- [EXERCISE DETAILS]
Go through the entries below from the first line and transcribe each one exactly, ending with the line that contains "MgCdSSe (P3m1), relaxed in HSE06".

- [DATA TO USE]
Relaxed structures: MgCdSSe

Hydrostatic pressure was applied to MgCdSSe. The atoms and the lattice relaxed at each pressure.

MgCdSSe (P3m1), relaxed in HSE06 (VASP):
{"group": "P3m1", "cell": {"a": 4.18, "c": 6.812}, "sites": [["Cd", "1b", "1/3", "2/3", 0.4711], ["Mg", "1a", 0, 0, 0.9992], ["S", "1b", "1/3", "2/3", 0.0965], ["Se", "1a", 0, 0, 0.62]]}

MgCdSSe (P3m1), relaxed in TPSSh (VASP):
{"group": "P3m1", "cell": {"a": 4.197, "c": 6.828}, "sites": [["Cd", "1b", "1/3", "2/3", 0.4711], ["Mg", "1a", 0, 0, 0.9999], ["S", "1b", "1/3", "2/3", 0.0958], ["Se", "1a", 0, 0, 0.62]]}

MgCdSSe (P3m1), at 2 GPa, relaxed in r2SCAN (VASP):
{"group": "P3m1", "cell": {"a": 4.125, "c": 6.742}, "sites": [["Cd", "1b", "1/3", "2/3", 0.4694], ["Mg", "1a", 0, 0, 0], ["S", "1b", "1/3", "2/3", 0.0952], ["Se", "1a", 0, 0, 0.6222]]}

MgCdSSe (P3m1), at 2 GPa, relaxed in PBEsol (VASP):
{"group": "P3m1", "cell": {"a": 4.116, "c": 6.675}, "sites": [["Cd", "1b", "1/3", "2/3", 0.4697], ["Mg", "1a", 0, 0, 0.0021], ["S", "1b", "1/3", "2/3", 0.095], ["Se", "1a", 0, 0, 0.62]]}

MgCdSSe (P3m1), at 2 GPa, relaxed in HSE06 (VASP):
{"group": "P3m1", "cell": {"a": 4.132, "c": 6.735}, "sites": [["Cd", "1b", "1/3", "2/3", 0.4701], ["Mg", "1a", 0, 0, 0], ["S", "1b", "1/3", "2/3", 0.0954], ["Se", "1a", 0, 0, 0.6213]]}

MgCdSSe (P3m1), at 2 GPa, relaxed in TPSSh (VASP):
{"group": "P3m1", "cell": {"a": 4.147, "c": 6.746}, "sites": [["Cd", "1b", "1/3", "2/3", 0.4702], ["Mg", "1a", 0, 0, 0.0008], ["S", "1b", "1/3", "2/3", 0.0946], ["Se", "1a", 0, 0, 0.6212]]}

MgCdSSe (P3m1), at 2 GPa, relaxed in LDA (SIESTA):
{"group": "P3m1", "cell": {"a": 4.083, "c": 6.607}, "sites": [["Cd", "1b", "1/3", "2/3", 0.4698], ["Mg", "1a", 0, 0, 0.002], ["S", "1b", "1/3", "2/3", 0.0961], ["Se", "1a", 0, 0, 0.6189]]}

MgCdSSe (P3m1), at 4 GPa, relaxed in r2SCAN (VASP):
{"group": "P3m1", "cell": {"a": 4.083, "c": 6.677}, "sites": [["Cd", "1b", "1/3", "2/3", 0.4685], ["Mg", "1a", 0, 0, 0.0008], ["S", "1b", "1/3", "2/3", 0.0942], ["Se", "1a", 0, 0, 0.6233]]}

MgCdSSe (P3m1), at 4 GPa, relaxed in PBEsol (VASP):
{"group": "P3m1", "cell": {"a": 4.076, "c": 6.601}, "sites": [["Cd", "1b", "1/3", "2/3", 0.4689], ["Mg", "1a", 0, 0, 0.0033], ["S", "1b", "1/3", "2/3", 0.0935], ["Se", "1a", 0, 0, 0.6211]]}

MgCdSSe (P3m1), at 4 GPa, relaxed in LDA (GPAW):
{"group": "P3m1", "cell": {"a": 4.031, "c": 6.528}, "sites": [["Cd", "1b", "1/3", "2/3", 0.4692], ["Mg", "1a", 0, 0, 0.0028], ["S", "1b", "1/3", "2/3", 0.0945], ["Se", "1a", 0, 0, 0.6203]]}

MgCdSSe (P3m1), at 4 GPa, relaxed in HSE06 (VASP):
{"group": "P3m1", "cell": {"a": 4.09, "c": 6.667}, "sites": [["Cd", "1b", "1/3", "2/3", 0.4693], ["Mg", "1a", 0, 0, 0.0009], ["S", "1b", "1/3", "2/3", 0.0943], ["Se", "1a", 0, 0, 0.6224]]}

MgCdSSe (P3m1), at 4 GPa, relaxed in TPSSh (VASP):
{"group": "P3m1", "cell": {"a": 4.104, "c": 6.674}, "sites": [["Cd", "1b", "1/3", "2/3", 0.4692], ["Mg", "1a", 0, 0, 0.0018], ["S", "1b", "1/3", "2/3", 0.0933], ["Se", "1a", 0, 0, 0.6224]]}

MgCdSSe (P3m1), at 8 GPa, relaxed in r2SCAN (VASP):
{"group": "P3m1", "cell": {"a": 4.013, "c": 6.568}, "sites": [["Cd", "1b", "1/3", "2/3", 0.4668], ["Mg", "1a", 0, 0, 0.0023], ["S", "1b", "1/3", "2/3", 0.0924], ["Se", "1a", 0, 0, 0.6254]]}

MgCdSSe (P3m1), at 8 GPa, relaxed in PBEsol (VASP):
{"group": "P3m1", "cell": {"a": 4.015, "c": 6.458}, "sites": [["Cd", "1b", "1/3", "2/3", 0.4678], ["Mg", "1a", 0, 0, 0.0066], ["S", "1b", "1/3", "2/3", 0.0897], ["Se", "1a", 0, 0, 0.6227]]}

MgCdSSe (P3m1), at 8 GPa, relaxed in HSE06 (VASP):
{"group": "P3m1", "cell": {"a": 4.021, "c": 6.549}, "sites": [["Cd", "1b", "1/3", "2/3", 0.4677], ["Mg", "1a", 0, 0, 0.0028], ["S", "1b", "1/3", "2/3", 0.092], ["Se", "1a", 0, 0, 0.6243]]}

MgCdSSe (P3m1), at 8 GPa, relaxed in TPSSh (VASP):
{"group": "P3m1", "cell": {"a": 4.033, "c": 6.549}, "sites": [["Cd", "1b", "1/3", "2/3", 0.4676], ["Mg", "1a", 0, 0, 0.004], ["S", "1b", "1/3", "2/3", 0.0907], ["Se", "1a", 0, 0, 0.6244]]}

MgCdSSe (P3m1), at 8 GPa, relaxed in LDA (SIESTA):
{"group": "P3m1", "cell": {"a": 4.009, "c": 6.331}, "sites": [["Cd", "1b", "1/3", "2/3", 0.4687], ["Mg", "1a", 0, 0, 0.0112], ["S", "1b", "1/3", "2/3", 0.0862], ["Se", "1a", 0, 0, 0.6208]]}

- [ANSWER SPACE]
Relaxed structures: MgCdSSe

Hydrostatic pressure was applied to MgCdSSe. The atoms and the lattice relaxed at each pressure.

MgCdSSe (P3m1), relaxed in HSE06 (VASP):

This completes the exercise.